A look at the top performing players in the Blue Jays system for the final month of the season.

1.  Otto Lopez, Lansing.    Why he’s here:   .376/.411/.496  58 Total Bases

The versatile Lopez rode a hot month to a Midwest League batting title, and earned a lot of prospect admiration along the way.

Lopez split the majority of his time between 2B and SS, but also saw some time in the Outfield.  Even after their top players were promoted, and with Jordan Groshans limited to only 23 games, Lopez was one of the reasons the Lugs were still in playoff contention in late August.  Top-of-the-order sparkplug is the label you can easily apply to him.

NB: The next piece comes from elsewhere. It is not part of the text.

-1.923], [0.0, 5.44, -1.923], [0.0, 0.0, -1.923], [3.846, 4.08, 0.0], [3.846, 9.519, 0.0], [0.0, 4.08, 0.0], [0.0, 9.519, 0.0], [5.77, 8.159, 0.0], [5.77, 2.72, 0.0], [1.923, 8.159, 0.0], [1.923, 2.72, 0.0], [5.77, 6.8, 1.923], [5.77, 1.36, 1.923], [1.923, 6.8, 1.923], [1.923, 1.36, 1.923], [0.0, 0.0, 1.923], [0.0, 5.44, 1.923], [3.846, 0.0, 1.923], [3.846, 5.44, 1.923], [0.0, 9.519, 3.846], [0.0, 4.08, 3.846], [3.846, 9.519, 3.846], [3.846, 4.08, 3.846], [1.923, 2.72, 3.846], [1.923, 8.159, 3.846], [5.77, 2.72, 3.846], [5.77, 8.159, 3.846], [1.919, 1.329, 5.768], [1.906, 6.852, 5.792], [5.743, 1.337, 5.748], [5.757, 6.835, 5.793], [3.82, 5.489, 5.74], [3.833, -0.026, 5.789], [-0.003, 5.479, 5.715], [-0.018, -0.012, 5.793], [-0.005, 4.032, 7.535], [5.721, 2.763, 7.602], [3.811, 4.104, 7.62], [1.891, 8.209, 7.747], [7.641, 9.544, 7.76], [3.82, 9.555, 7.769], [1.93, 2.701, 7.678], [5.725, 8.167, 7.755], [-0.036, 5.399, 9.375], [5.697, 1.53, 9.578], [1.88, 6.768, 9.6], [7.632, 0.154, 9.616], [3.867, 5.452, 9.52], [5.793, 6.821, 9.676], [3.878, 10.889, 9.746], [1.927, 1.441, 9.709], [-0.006, 4.082, 11.29], [5.798, 2.725, 11.624], [3.856, 4.177, 11.511], [1.472, 7.538, 11.807], [6.794, -0.195, 11.787], [4.653, 9.718, 11.783], [1.954, 2.718, 11.751], [1.815, 10.454, 12.059], [4.307, 6.947, 11.988], [7.22, 6.172, 12.296], [6.922, 8.612, 13.461], [4.433, 1.23, 13.493], [1.892, 4.988, 13.411], [1.95, 2.219, 14.125], [5.003, 4.362, 14.187], [7.435, 0.892, 14.21], [4.323, 9.463, 14.22], [2.209, 7.95, 14.395], [7.009, 5.94, 14.645], [7.843, 3.71, 15.763], [2.534, 0.034, 15.656], [5.067, 7.325, 15.761], [5.63, 2.202, 15.816], [0.397, 9.438, 15.805], [2.991, 5.749, 15.806], [0.506, 6.762, 16.772], [3.132, 3.097, 16.466], [5.612, 10.397, 16.459], [5.665, 4.941, 17.651], [0.501, 1.315, 17.699], [3.031, 8.607, 17.746], [0.515, 4.039, 18.462], [3.064, 0.447, 18.373], [5.585, 7.683, 18.454], [5.245, 1.96, 18.563], [7.736, 9.222, 18.571], [2.693, 5.54, 18.567], [7.431, 6.237, 19.94], [2.363, 2.619, 19.896], [4.886, 9.923, 19.876], [4.521, 4.138, 20.063], [7.051, 0.542, 20.059], [1.871, 7.755, 20.029], [7.058, 3.237, 20.799], [1.898, 10.486, 20.734], [4.434, 6.876, 20.757], [4.485, 1.448, 21.971], [7.009, 8.702, 21.889], [1.897, 5.017, 21.946], [7.054, 5.967, 22.681], [1.93, 2.335, 22.682], [4.449, 9.606, 22.593], [4.912, 4.456, 22.801], [7.458, 0.849, 22.803], [2.278, 8.048, 22.778], [7.836, 3.818, 24.261], [2.622, 0.078, 24.065], [5.166, 7.436, 24.019], [5.702, 2.302, 24.344], [0.452, 9.519, 24.256], [3.001, 5.829, 24.298], [0.422, 6.867, 25.013], [3.165, 3.027, 25.036], [5.576, 10.466, 24.991], [5.436, 5.108, 25.992], [0.52, 1.243, 26.062], [3.071, 8.521, 26.102], [0.084, 3.723, 27.161], [3.127, 0.39, 26.768], [5.641, 7.797, 26.774], [5.385, 2.091, 27.206], [7.793, 9.251, 27.009], [2.273, 5.326, 26.962]]}}], "notes_on_the_results": {"notes": ["the chemical potentials given are in the middle of the range that the two crystals allow; the search could add or remove atoms at those, as if from a reservoir, and the interface energy includes what that gained; had the two crystals been their only source, with pure elements left over, the same cells would give about 0.2 J/m², or less if those elements reacted in turn", "at electron barriers under 0.11 eV the Fermi level is inside r²SCAN's own conduction band, whose electrons may hold the barrier up", "in all of its cells the two crystals have mixed, so the interface isn't abrupt: the barrier there is that of the mixed layer found, and not of the contact's own crystal and face, and the interface energy includes the heat of that reaction, as far as this thin cell and short search let it go"]}, "run_times": ["structure search with the learned potential PET-MAD, 3 runs (122 to 181 atoms): 620 to 725 s each on 16 vCPUs (AMD EPYC, Intel Xeon).", "r²SCAN relaxation in our DFT code, 3 runs (122 to 181 atoms): 87 to 267 s each on 16 vCPUs (AMD EPYC).", "r²SCAN single point in our DFT code (122 atoms): 237 s on 16 vCPUs (AMD EPYC).", "r²SCAN single point in our DFT code (136 atoms): 122 s on 16 vCPUs (AMD EPYC).", "r²SCAN single point in our DFT code (181 atoms): 183 s on 60 vCPUs (AMD EPYC)."]}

2.  Thomas Hatch.  Why he’s here:   35IP/34K, 0.76 WHIP, .205 OppBa

Maybe a bit overlooked in the deadline deals, Hatch came to the Blue Jays from the Cubs in exchange for David Phelps.  With each August start for New Hampshire, he seemed to get stronger, Hatch added a cutter just before he was dealt, and the trade may pay dividends down the road for Toronto.  Hatch’s last start was a 7-inning, 11 K beauty that followed up 7 innings of shutout ball in his previous outing.

3.  Orelvis Martinez.  Why he’s here:   1.063 OPS, 6 HRs.

The top-ranked bat (and the recipient of the highest signing bonus ever from the Blue Jays)  in the 2018 IFA class showed why he was given that label with a power display in August that has topped off an impressive stateside debut in his first pro season.  Martinez has quick hands and bat speed that translate well to an eventual full time move to 3B.

4.  Adam Kloffenstein  Why he’s here:   23IP/27K, .222 OppBa

Kloffenstein jumped back onto the prospect radar this summer, and along with Groshans has definitely put Magnolia (TX) HS on the scouting map.  When the wraps were taken off Kloff early in the summer, he responded with 8 straight starts of at least 5 innings, earning Vancouver MVP awards in the process.

5.  Simeon Woods Richardson   Why he’s here:  24K/24 IP, 0.81 WHIP

The Blue Jays have treated SWR with kid gloves since acquiring him (max of 80 pitches), but he’s served notice that he’s in the picture to one day compete for a job in the big club’s rotation.  His innings as a Blue Jay were limited, but what he did as one of the youngest players in High A over the last month of the season was really noteworthy.